## What needs to be done
Every line below should be duplicated exactly.

*** Information shown ***

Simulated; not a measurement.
{"formula": "YAgS2", "space_group": "Pnma", "property": "surface energy and band edges", "of": {"face": "(0 0 1)", "termination": "Ag, with S at 1.39 Å, S at 1.48 Å and Y at 2.74 Å beneath it as cut"}, "method": {"name": "r²SCAN on a slab", "program": "dft"}, "notes": ["The cut isn't flat, but goes round some atoms.", "The slab is bare and stoichiometric. A learned potential (PET-OMat) chose its cut and starting positions, from which r²SCAN relaxed it.", "The remaining notes are on the crystal's structure and ground state.", "r²SCAN puts Cu's and Ag's filled d levels too high, so such a compound's gap is typically 0.6 to 1.1 eV too narrow, and can close."], "caution": "Some of these results are doubtful; see the notes after them.", "structure": {"cell": {"a": 13.459, "b": 4.059, "c": 6.684}, "sites": [["Ag", "4c", 0.0718, 0.25, 0.0792], ["Y", "4c", 0.363, 0.25, 0.0108], ["S", "4c", 0.0369, 0.25, 0.713], ["S", "4c", 0.2205, 0.25, 0.301]], "relaxed_in": "r²SCAN", "starting_structure": "a guess, made by putting other elements into another crystal's structure, and relaxing or resizing it with learned potentials", "slab": {"atoms": 32, "thickness_A": 13.4, "surface_cell": {"a": 4.06, "b": 13.46, "gamma": 90.0}}}, "values": {"surface_energy_J_per_m2": null, "ionisation_energy_eV": null, "electron_affinity_eV": null}, "ground_state": {"method": "r²SCAN", "program": "dft", "energy_above_hull_meV_per_atom": 0, "magnetic_order": "none"}, "notes_on_the_results": {"notes": ["More than 3.5 Å below the face, neighbouring atoms move 0.7 Å against each other as the slab relaxes, so it may no longer be a piece of this crystal. So its figures are unreliable, and none is given as a value.", "The cut breaks 7.3 Ag–S (2.49 Å) and 3.7 Y–S (2.73 Å) bonds per nm², besides 7.3 Ag–Ag (3.00 Å) contacts, for the two new faces together."], "on_the_method": {"known_error": "None applies, since it gives no value."}}, "run_times": {"this_property": ["The learned potential PET-OMat, first guess at the structure, which DFT may not use (16 atoms): 13 s on 4 vCPUs (AMD EPYC).", "The learned potential PET-OMat, screening and relaxations of candidate slabs, 3 runs (at most 128 atoms): from 51 s (1 face) to 6.8 min (13 faces) on 16 vCPUs, summing to 9.0 min.", "r²SCAN relaxation in a fixed cell (16 atoms, 12 k-points, cell with vacuum, 8 steps): 55 s on 4 vCPUs (Intel Xeon).", "r²SCAN relaxation in a fixed cell, 5 runs (cell with vacuum): from 14 s (16 atoms, 12 k-points, 6 steps) to 69 s (32 atoms, 8 k-points, 12 steps) on 16 vCPUs (Intel Xeon), summing to 3.5 min.", "r²SCAN single point, 9 runs: from 12 s (16 atoms, 6 k-points, cell with vacuum) to 81 s (32 atoms, 10 k-points, cell with vacuum) on 4 vCPUs (Intel Xeon), summing to 4.6 min.", "r²SCAN single point, 2 runs (32 atoms, cell with vacuum): 17 s (10 k-points) and 19 s (15 k-points) on 16 vCPUs (Intel Xeon).", "r²SCAN single point with band energies, 2 runs (32 atoms, 15 k-points, bands at 26 k-points, cell with vacuum): 41 to 49 s each on 16 vCPUs (Intel Xeon).", "r²SCAN single point with band energies, 2 runs (16 atoms, bands at 1 k-point): 11 s (24 k-points) and 16 s (30 k-points) on 4 vCPUs (Intel Xeon).", "HSE06 single point with band energies (16 atoms, 24 k-points, bands at 3 k-points): 23 s on 16 vCPUs (Intel Xeon).", "HSE06 single point, 2 runs (16 atoms, 6 k-points, cell with vacuum): 16 to 21 s each on 16 vCPUs (Intel Xeon).", "Together these used 4.6 vCPU-hours.", "These runs were for 4 cuts of its faces together."]}}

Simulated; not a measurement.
{"formula": "SbO2", "space_group": "C2/c", "property": "orbital make-up of the electronic states", "method": {"name": "r²SCAN, with Löwdin's projections of the states", "program": "our DFT code", "known_error": "In our tests on 61 crystals, our DFT code and VASP agreed within 0.05 eV on a centre and 1 point on a share nine times in ten, but another choice of orbitals often changes a share by 10 to 60% of itself, and typically moves a centre by 0.1 eV, or by 0.3 for an early metal's d and 0.7 for a metal's p."}, "notes": ["Our DFT code projects the states on free atoms' orbitals, made orthogonal by Löwdin's method, and our own script averages over energy, so counts and shares are approximate.", "A shell's centre is the mean energy of the middle 80% of its filled states, over all its element's atoms, and its marks are the means around their 10% and 90% points. Its count includes its share of the bonds, so a formally empty shell has one too.", "What a shell has below the lowest energy that is counted, as in the 2s bands of N, O and F, is left out, so its count can be short.", "Energies are from the valence-band top, and states are counted down to −12 eV, or −17 for Sb 5s. A shell may have gaps between its marks, so its centre is a mean and needn't be a level. Weight in a distant band can pull a mark far out, and the centre too.", "The shares of the highest filled and the lowest empty state are means over any states that are degenerate with them. Those within 0.3 eV can differ, since a flatter band nearby can outweigh that state.", "The rest of the states lies in shells that aren't named, such as most elements' outer s, or in no orbital, as between the atoms.", "These states are calculated without spin–orbit coupling, which would split Sb 5p.", "The remaining notes are on the crystal's structure and ground state.", "The gap in r²SCAN is typically 20 to 30% too narrow, by our tests."], "caution": "The crystal's structure or ground state is in some doubt; see the notes after the results.", "values": {"filled_shells": {"Sb 5s": {"electrons_per_atom": 1.1, "centre_eV": -6.77, "lower_mark_eV": -9.8, "upper_mark_eV": -0.5}, "Sb 5p": {"electrons_per_atom": 1.3, "centre_eV": -4.43, "lower_mark_eV": -6.8, "upper_mark_eV": -1.2}, "O 2p": {"electrons_per_atom": 5.1, "centre_eV": -3.03, "lower_mark_eV": -7.0, "upper_mark_eV": -1.0}}, "shares_within_0.3_eV_of_the_valence_band_top_percent": {"O 2p": 57, "Sb 5s": 23, "Sb 5p": 17, "the rest": 2}, "shares_within_0.3_eV_of_the_conduction_band_bottom_percent": {"Sb 5s": 33, "O 2p": 28, "Sb 5p": 22, "the rest": 17}, "shares_of_the_highest_filled_state_percent": {"O 2p": 53, "Sb 5s": 27, "Sb 5p": 18, "the rest": 2}, "shares_of_the_lowest_empty_state_percent": {"Sb 5s": 30, "Sb 5p": 27, "O 2p": 24, "the rest": 19}}, "structure": {"cell": {"a": 12.127, "b": 4.864, "c": 5.406, "beta": 104.21}, "sites": [["Sb", "4c", 0.25, 0.25, 0], ["Sb", "4e", 0, 0.2124, 0.25], ["O", "8f", 0.0938, 0.0876, 0.9657], ["O", "8f", 0.1924, 0.5517, 0.1761]], "relaxed_in": "r²SCAN", "starting_structure": "a calculated one from the Alexandria database"}, "ground_state": {"method": "r²SCAN", "program": "our DFT code", "energy_above_hull_meV_per_atom": 0, "magnetic_order": "none"}, "notes_on_the_results": {"notes": ["The remaining notes are on the crystal's structure and ground state.", "The crystal's relaxation moved far from the starting structure."]}, "run_times": {"this_property": ["Our DFT code, r²SCAN single point with density of states (12 atoms, 180 k-points, 1,859-point k-mesh for the density of states): 24 s on 16 vCPUs (AMD EPYC)."]}}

***

## Solution to this exercise
Simulated; not a measurement.
{"formula": "YAgS2", "space_group": "Pnma", "property": "surface energy and band edges", "of": {"face": "(0 0 1)", "termination": "Ag, with S at 1.39 Å, S at 1.48 Å and Y at 2.74 Å beneath it as cut"}, "method": {"name": "r²SCAN on a slab", "program": "dft"}, "notes": ["The cut isn't flat, but goes round some atoms.", "The slab is bare and stoichiometric. A learned potential (PET-OMat) chose its cut and starting positions, from which r²SCAN relaxed it.", "The remaining notes are on the crystal's structure and ground state.", "r²SCAN puts Cu's and Ag's filled d levels too high, so such a compound's gap is typically 0.6 to 1.1 eV too narrow, and can close."], "caution": "Some of these results are doubtful; see the notes after them.", "structure": {"cell": {"a": 13.459, "b": 4.059, "c": 6.684}, "sites": [["Ag", "4c", 0.0718, 0.25, 0.0792], ["Y", "4c", 0.363, 0.25, 0.0108], ["S", "4c", 0.0369, 0.25, 0.713], ["S", "4c", 0.2205, 0.25, 0.301]], "relaxed_in": "r²SCAN", "starting_structure": "a guess, made by putting other elements into another crystal's structure, and relaxing or resizing it with learned potentials", "slab": {"atoms": 32, "thickness_A": 13.4, "surface_cell": {"a": 4.06, "b": 13.46, "gamma": 90.0}}}, "values": {"surface_energy_J_per_m2": null, "ionisation_energy_eV": null, "electron_affinity_eV": null}, "ground_state": {"method": "r²SCAN", "program": "dft", "energy_above_hull_meV_per_atom": 0, "magnetic_order": "none"}, "notes_on_the_results": {"notes": ["More than 3.5 Å below the face, neighbouring atoms move 0.7 Å against each other as the slab relaxes, so it may no longer be a piece of this crystal. So its figures are unreliable, and none is given as a value.", "The cut breaks 7.3 Ag–S (2.49 Å) and 3.7 Y–S (2.73 Å) bonds per nm², besides 7.3 Ag–Ag (3.00 Å) contacts, for the two new faces together."], "on_the_method": {"known_error": "None applies, since it gives no value."}}, "run_times": {"this_property": ["The learned potential PET-OMat, first guess at the structure, which DFT may not use (16 atoms): 13 s on 4 vCPUs (AMD EPYC).", "The learned potential PET-OMat, screening and relaxations of candidate slabs, 3 runs (at most 128 atoms): from 51 s (1 face) to 6.8 min (13 faces) on 16 vCPUs, summing to 9.0 min.", "r²SCAN relaxation in a fixed cell (16 atoms, 12 k-points, cell with vacuum, 8 steps): 55 s on 4 vCPUs (Intel Xeon).", "r²SCAN relaxation in a fixed cell, 5 runs (cell with vacuum): from 14 s (16 atoms, 12 k-points, 6 steps) to 69 s (32 atoms, 8 k-points, 12 steps) on 16 vCPUs (Intel Xeon), summing to 3.5 min.", "r²SCAN single point, 9 runs: from 12 s (16 atoms, 6 k-points, cell with vacuum) to 81 s (32 atoms, 10 k-points, cell with vacuum) on 4 vCPUs (Intel Xeon), summing to 4.6 min.", "r²SCAN single point, 2 runs (32 atoms, cell with vacuum): 17 s (10 k-points) and 19 s (15 k-points) on 16 vCPUs (Intel Xeon).", "r²SCAN single point with band energies, 2 runs (32 atoms, 15 k-points, bands at 26 k-points, cell with vacuum): 41 to 49 s each on 16 vCPUs (Intel Xeon).", "r²SCAN single point with band energies, 2 runs (16 atoms, bands at 1 k-point): 11 s (24 k-points) and 16 s (30 k-points) on 4 vCPUs (Intel Xeon).", "HSE06 single point with band energies (16 atoms, 24 k-points, bands at 3 k-points): 23 s on 16 vCPUs (Intel Xeon).", "HSE06 single point, 2 runs (16 atoms, 6 k-points, cell with vacuum): 16 to 21 s each on 16 vCPUs (Intel Xeon).", "Together these used 4.6 vCPU-hours.", "These runs were for 4 cuts of its faces together."]}}

Simulated; not a measurement.
{"formula": "SbO2", "space_group": "C2/c", "property": "orbital make-up of the electronic states", "method": {"name": "r²SCAN, with Löwdin's projections of the states", "program": "our DFT code", "known_error": "In our tests on 61 crystals, our DFT code and VASP agreed within 0.05 eV on a centre and 1 point on a share nine times in ten, but another choice of orbitals often changes a share by 10 to 60% of itself, and typically moves a centre by 0.1 eV, or by 0.3 for an early metal's d and 0.7 for a metal's p."}, "notes": ["Our DFT code projects the states on free atoms' orbitals, made orthogonal by Löwdin's method, and our own script averages over energy, so counts and shares are approximate.", "A shell's centre is the mean energy of the middle 80% of its filled states, over all its element's atoms, and its marks are the means around their 10% and 90% points. Its count includes its share of the bonds, so a formally empty shell has one too.", "What a shell has below the lowest energy that is counted, as in the 2s bands of N, O and F, is left out, so its count can be short.", "Energies are from the valence-band top, and states are counted down to −12 eV, or −17 for Sb 5s. A shell may have gaps between its marks, so its centre is a mean and needn't be a level. Weight in a distant band can pull a mark far out, and the centre too.", "The shares of the highest filled and the lowest empty state are means over any states that are degenerate with them. Those within 0.3 eV can differ, since a flatter band nearby can outweigh that state.", "The rest of the states lies in shells that aren't named, such as most elements' outer s, or in no orbital, as between the atoms.", "These states are calculated without spin–orbit coupling, which would split Sb 5p.", "The remaining notes are on the crystal's structure and ground state.", "The gap in r²SCAN is typically 20 to 30% too narrow, by our tests."], "caution": "The crystal's structure or ground state is in some doubt; see the notes after the results.", "values": {"filled_shells": {"Sb 5s": {"electrons_per_atom": 1.1, "centre_eV": -6.77, "lower_mark_eV": -9.8, "upper_mark_eV": -0.5}, "Sb 5p": {"electrons_per_atom": 1.3, "centre_eV": -4.43, "lower_mark_eV": -6.8, "upper_mark_eV": -1.2}, "O 2p": {"electrons_per_atom": 5.1, "centre_eV": -3.03, "lower_mark_eV": -7.0, "upper_mark_eV": -1.0}}, "shares_within_0.3_eV_of_the_valence_band_top_percent": {"O 2p": 57, "Sb 5s": 23, "Sb 5p": 17, "the rest": 2}, "shares_within_0.3_eV_of_the_conduction_band_bottom_percent": {"Sb 5s": 33, "O 2p": 28, "Sb 5p": 22, "the rest": 17}, "shares_of_the_highest_filled_state_percent": {"O 2p": 53, "Sb 5s": 27, "Sb 5p": 18, "the rest": 2}, "shares_of_the_lowest_empty_state_percent": {"Sb 5s": 30, "Sb 5p": 27, "O 2p": 24, "the rest": 19}}, "structure": {"cell": {"a": 12.127, "b": 4.864, "c": 5.406, "beta": 104.21}, "sites": [["Sb", "4c", 0.25, 0.25, 0], ["Sb", "4e", 0, 0.2124, 0.25], ["O", "8f", 0.0938, 0.0876, 0.9657], ["O", "8f", 0.1924, 0.5517, 0.1761]], "relaxed_in": "r²SCAN", "starting_structure": "a calculated one from the Alexandria database"}, "ground_state": {"method": "r²SCAN", "program": "our DFT code", "energy_above_hull_meV_per_atom": 0, "magnetic_order": "none"}, "notes_on_the_results": {"notes": ["The remaining notes are on the crystal's structure and ground state.", "The crystal's relaxation moved far from the starting structure."]}, "run_times": {"this_property": ["Our DFT code, r²SCAN single point with density of states (12 atoms, 180 k-points, 1,859-point k-mesh for the density of states): 24 s on 16 vCPUs (AMD EPYC)."]}}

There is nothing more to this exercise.